Remember the main rule of a financier: make your money work. If you have money under your mattress, you’ve done a great job coping with the temptation to waste it. Still, if you don’t make a purchase soon that will help you make money (for example, buy a new tool for your work) or don’t put it into interest, this money’s value will gradually fall.
But don’t rush right away and speculate on currency fluctuations, buy stocks, or ask the bank to cut you off a chunk of gold bar. Instead, start with a simple, safe tool – a debit card.
To decide which bank card to choose, you must compare who offers which interest rates.
If you meet certain conditions – you do not go to zero, and always have a certain amount on the card, can spend a certain amount of money from the card every month, or use other bank products – the bank may offer a higher rate on the account balance.

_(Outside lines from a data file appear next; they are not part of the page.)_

According to ML-r2SCAN+rVV10, trigonal rubidium lithium plutonium chloride RbLiPuCl₆ (P312) has a valence-band hole effective mass within the ab plane of 11.2 m0.

At the ML-r2SCAN level, Ba10N5BrCl4 (R-3m) shows a valence-band hole effective mass within the ab plane of 2.05 m0.

At the ML-r2SCAN level, rhombohedral ordered Zr₂Te₀.₅S₀.₅N₂ (R3) shows a valence-band hole effective mass within the ab plane of 0.57 m0.

According to ML-r2SCAN, tetragonal YBi₂TeClO₃ (P-4) has a valence-band hole effective mass within the ab plane of 0.49 m0.

According to ML-r2SCAN+U, CaFe2F6 (P42/mnm) has a valence-band hole effective mass within the ab plane of 29.6 m0.

At the ML-r2SCAN+U level, trigonal barium gallium niobium oxide Ba₂GaNbO₆ (P-3m1) shows a valence-band hole effective mass within the ab plane of 1.93 m0.

At the ML-r2SCAN level, tetragonal sodium calcium protactinium sulfide Na₂CaPaS₄ (I-4m2) shows a valence-band hole effective mass within the ab plane of 12.5 m0.

According to ML-r2SCAN+rVV10, trigonal magnesium ruthenium iodide MgRuI₆ (P-31m) has a valence-band hole effective mass within the ab plane of 2.38 m0.

At the ML-r2SCAN level, AcInUO6 (P-31c) shows a valence-band hole effective mass within the ab plane of 3.12 m0.

At the ML-r2SCAN+rVV10 level, CeAgSeO (R-3m) shows a valence-band hole effective mass within the ab plane of 12.3 m0.

At the ML-r2SCAN+rVV10 level, tetragonal MgIn₂Se₄ (magnesium indium selenide) (P-42m) shows a valence-band hole effective mass within the ab plane of 0.82 m0.

At the ML-r2SCAN+rVV10 level, rhombohedral magnesium scandium bromide MgSc₇Br₁₂ (R-3) shows a valence-band hole effective mass within the ab plane of 9.1 m0.

At the ML-r2SCAN level, TlRu(WO4)2 (R-3) shows a valence-band hole effective mass within the ab plane of 3.6 m0.

At the ML-r2SCAN+U level, rhombohedral Ca₃B₇O₁₃F (R3c) shows a valence-band hole effective mass within the ab plane of 14.5 m0.

According to ML-r2SCAN+rVV10, Cs2NbI2Br4 (I4/mmm) has a valence-band hole effective mass within the ab plane of 4.5 m0.

At the ML-r2SCAN level, tetragonal Cu₂CoGeS₄ (copper cobalt germanium sulfide) (I-4) shows a valence-band hole effective mass within the ab plane of 1.11 m0.

According to ML-r2SCAN, rhombohedral lead palladium oxide Pb₄PdO₆ (R-3c) has a valence-band hole effective mass within the ab plane of 1.80 m0.

At the ML-r2SCAN+U level, tetragonal barium tin copper oxide BaSnCu₂O₅ (P4/mmm) shows a valence-band hole effective mass within the ab plane of 1.31 m0.

According to ML-r2SCAN+rVV10, rhombohedral In₃TeS₃Cl (R3m) has a valence-band hole effective mass within the ab plane of 0.83 m0.

At the ML-r2SCAN+U level, rhombohedral Mn₃VSb₂(PO₄)₆ (R3) shows a valence-band hole effective mass within the ab plane of 12.1 m0.

At the ML-r2SCAN level, rhombohedral potassium niobium nitride KNbN₂ (R-3m) shows a valence-band hole effective mass within the ab plane of 0.35 m0.

At the ML-r2SCAN level, tetragonal rubidium sodium tin fluoride Rb₂NaSnF₆ (I4/m) shows a valence-band hole effective mass within the ab plane of 10.4 m0.

At the ML-r2SCAN level, trigonal Cs₃Y(AsO₄)₂ (P-3m1) shows a valence-band hole effective mass within the ab plane of 8.8 m0.

At the ML-r2SCAN+rVV10 level, tetragonal Cs₂PdCl₄ (caesium tetrachloropalladate(II)) (P4/mmm) shows a valence-band hole effective mass within the ab plane of 11.7 m0.

According to ML-r2SCAN, Li4Cu3MoO8 (R-3m) has a valence-band hole effective mass within the ab plane of 2.49 m0.

According to ML-r2SCAN+rVV10, RbKGeBr4 (I4mm) has a valence-band hole effective mass within the ab plane of 0.103 m0.

According to ML-r2SCAN+rVV10, tetragonal RbAlPo₂ (I4/mcm) has a valence-band hole effective mass within the ab plane of 0.67 m0.

At the ML-r2SCAN level, trigonal ordered K₄.₅Na₁.₅Zn₀.₂₅Cd₀.₇₅F₈ (P-31m) shows a valence-band hole effective mass within the ab plane of 28.1 m0.

At the ML-r2SCAN+U+rVV10 level, (NH4)2CrO(P2O7) (P4bm) shows a valence-band hole effective mass within the ab plane of 11.8 m0.

At the ML-r2SCAN level, RaGa2O4 (P6322) shows a valence-band hole effective mass within the ab plane of 8.6 m0.

At the ML-r2SCAN level, rhombohedral LaVN₂Se (R32) shows a valence-band hole effective mass within the ab plane of 0.87 m0.

At the ML-r2SCAN level, AgAsS2 (R-3) shows a valence-band hole effective mass within the ab plane of 2.19 m0.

What is Cashback, and Why do Banks Pay us Back?
When it comes to paying for goods and services, the card is more profitable than cash due to the cashback – the percentage the bank gives you back at the end of the month from purchases paid with the card.
Of course, banks aren’t crazy enough to just give us their money back. To understand where it comes from, you have to consider three characters involved in a purchase made with a card: you, the merchant, and the bank, which moves the money from your account to the merchant’s account.
The merchant pays the bank a fee for using the bank’s services – and it’s part of that fee that the latter pays back to you so that you feel loved, cared for, and are more willing to bring your money to the bank (it’s profitable, right?).
There’s also a great trick with cashback: use your card to pay for friends who still use cash at cafes and stores. Your friends won’t lose anything by giving money to you, while you get a cashback for them.
The Card Makes Life Easier
If you’re a financial slob, the card will keep you from losing money, crumpled papers falling out of your pockets, or “disappearing” into something you can’t remember what for. If you’re a technophile who always forgets his wallet with a smartwatch, they can be your bag of gold, leaving your pockets and thieves in the subway empty.
In addition, the card helps solve the most unpleasant routines of adulthood. Suppose you’re just starting your path to paying your electricity bills. In that case, utilities or car fines, and the idea of finding papers in the mailbox and dragging yourself to the bank to pay seems like an existential problem. Just relax and turn on automatic payments.
Since you’re storing money on your card, let it be charged on time for all the bills you need to cover: you’ll just get an alert, not penalties for late payments.
To Sum It Up
Managing a budget requires discipline – but it’s not as scary as you imagine. Taking 10 minutes a day in the evening is enough to write down the day’s expenditures. Instead, the control allows us to plan, which, in the end, gives us the freedom we all strive for.